Can agents learn new skills without forgetting old ones?

VOYAGER demonstrates that storing executable skills in an embedding-indexed library and composing complex skills from simpler ones allows agents to learn continuously while avoiding the forgetting that occurs with weight-update-based methods. Environmental feedback refines skills while an automatic curriculum drives continual exploration.

Can agents learn reusable sub-task routines from past experience?

Agent Workflow Memory induces sub-task routines at finer granularity than full tasks, abstracts example-specific values, and compounds them hierarchically. This produces 24.6% relative gain on Mind2Web and 51.1% on WebArena, with larger gains as train-test gaps widen.

Does agent memory work better at one level of abstraction?

Workflow-level memory wins in routine-rich domains, causal-rule memory in environment-rich domains, and state-action memory in spatially-rich web tasks. The optimal abstraction depends on whether task variance comes from arguments, causal structure, or fine-grained UI state.

Can governance rules embedded in runtime memory actually protect autonomous agents?

A persistent agent recorded 889 governance events across 96 active days, with safeguards encoded directly into the memory layer the agent consulted during operation. Runtime-resident governance proved more effective than external policies because the agent actually accessed it during decision-making.

Can code become the operational substrate for agent reasoning?

Research shows code uniquely enables agents to externalize reasoning, execute policies, model environments, and verify progress through its simultaneous executability, inspectability, and statefulness across task steps.

Can models treat long prompts as external code environments?

Recursive Language Models store long prompts in a Python REPL and query them via code execution, avoiding attention degradation. RLMs outperform base models even on shorter prompts while handling inputs two orders of magnitude beyond context windows.

Can agents compress their own memory without losing critical details?

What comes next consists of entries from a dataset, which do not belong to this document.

Computed values

Within r²SCAN, 8H-ZnS (P63mc) is found to have an orientation-averaged linear CTE (100 K) of 2.3 ×10⁻⁶ K⁻¹, an orientation-averaged linear CTE (200 K) of 5.9 ×10⁻⁶ K⁻¹, an orientation-averaged linear CTE (300 K) of 7.1 ×10⁻⁶ K⁻¹, an orientation-averaged linear CTE (400 K) of 7.6 ×10⁻⁶ K⁻¹, an orientation-averaged linear CTE (500 K) of 7.9 ×10⁻⁶ K⁻¹ and an orientation-averaged linear CTE (700 K) of 8.1 ×10⁻⁶ K⁻¹. Experimentally, ZnS (zincblende, F-43m) has a linear thermal expansion coefficient of 6.36 10⁻⁶/K (300 K).

Within r²SCAN, InAlP2 (P-4m2) is found to have an orientation-averaged linear CTE (1000 K) of 5.4 ×10⁻⁶ K⁻¹ and an orientation-averaged linear CTE (1300 K) of 5.4 ×10⁻⁶ K⁻¹.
Calculated properties

| crystal | symmetry | functional | remark | result | expt. |
|---|---|---|---|---|---|
| tetragonal Sc₂TiN₃ (001) surface | I4/mmm | r2SCAN | - | r²SCAN adsorption energy E_ads of molecularly adsorbed NH₃ -0.56 eV | - |
| Y18Cu6TiSi5S42 | R3 | r2SCANh | - | formation energy -1.83 eV per atom | - |
| tetragonal FeZn₂ | I4/mmm | r2SCAN | - | formation energy -0.01 eV per atom | - |
| ScTe5 | Cmcm | r2SCAN+rVV10 | - | formation energy -0.54 eV per atom | - |
| NaInSi₂O₆ pyroxene | - | HSE06 | - | theoretical Eg^dir 5.72 eV | - |
| tetragonal ReGa₃ | P4₂/mnm | r2SCAN | - | formation energy -0.10 eV per atom | - |
| cubic Sc₂OsAu | Fm-3m | r2SCAN+rVV10 | - | calculated density 11.32 g/cm3; E_hull (compound itself excluded from the hull) 95 meV per atom; E_coh per atom 5.83 eV per atom; density of states at the Fermi level 0.55 per eV per atom | - |
| CuN3 | I41/amd | HSE06 with spin-orbit coupling where it matters, at 300 K | - | HSE06 hole DOS mass 1.29 m₀ | - |
| zinc-blende cadmium selenide | F-43m | the study of doping limits (r2SCAN+rVV10, against HSE06's band edges) | - | n-type doping limit below the conduction band minimum -0.88 eV; VBM-referenced Fermi energy at the hole-doping limit -0.19 eV | - |
| trigonal La₈Ti₈Sb₇PO₄₈ | P312 | HSE06 | - | formation energy -2.73 eV per atom | - |
| monoclinic tungsten trioxide | P2₁/c | r2SCAN+U | - | formation energy -2.20 eV per atom | WO3 (monoclinic, P21/c): formation enthalpy -842.7 kJ/mol (298 K) |
| monoclinic LuAl₃₁Sb₁₆P₁₆ (11-1) surface | C2 | r2SCAN | - | surface energy 0.78 J/m² | - |
| cubic Na₂TlSb (111) surface | Fm-3m | r2SCAN+rVV10 | may be polar | surface energy 0.50 J/m² | - |
| monoclinic arsenic telluride | P2₁/m | HSE06+D3 | - | volume 26.1 Å3/atom | As2Te3 (C2/m): volume 28.35 Å³/atom (300 K, diffraction) |
| monoclinic HfTa₃N₆ | P2₁/m | r2SCAN | - | volume 10.9 Å3/atom | - |
| rhombohedral La₂GeS (10-14) surface | R-3m | r2SCAN+rVV10 | - | work function φ 3.41 eV | - |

DeepAgent's autonomous memory folding consolidates interaction history into episodic, working, and tool memory schemas. This reduces token overhead while letting agents pause to reconsider strategies—the autonomy and structure together avoid degradation that plagues poorly designed consolidation.

Can a single transformer become universally programmable through prompts?

Research proves a single finite-size transformer exists that can compute any computable function given the right prompt, achieving complexity bounds nearly matching unbounded models. However, standard training rarely produces models that learn to implement arbitrary programs this way.

Can we automatically optimize both prompts and agent coordination?

Language agents represented as computational graphs—where nodes are operations and edges define information flow—reveal that CoT, ToT, and Reflexion are formally equivalent structures. This unified view enables automatic optimization of both node prompts and edge connectivity without manual redesign.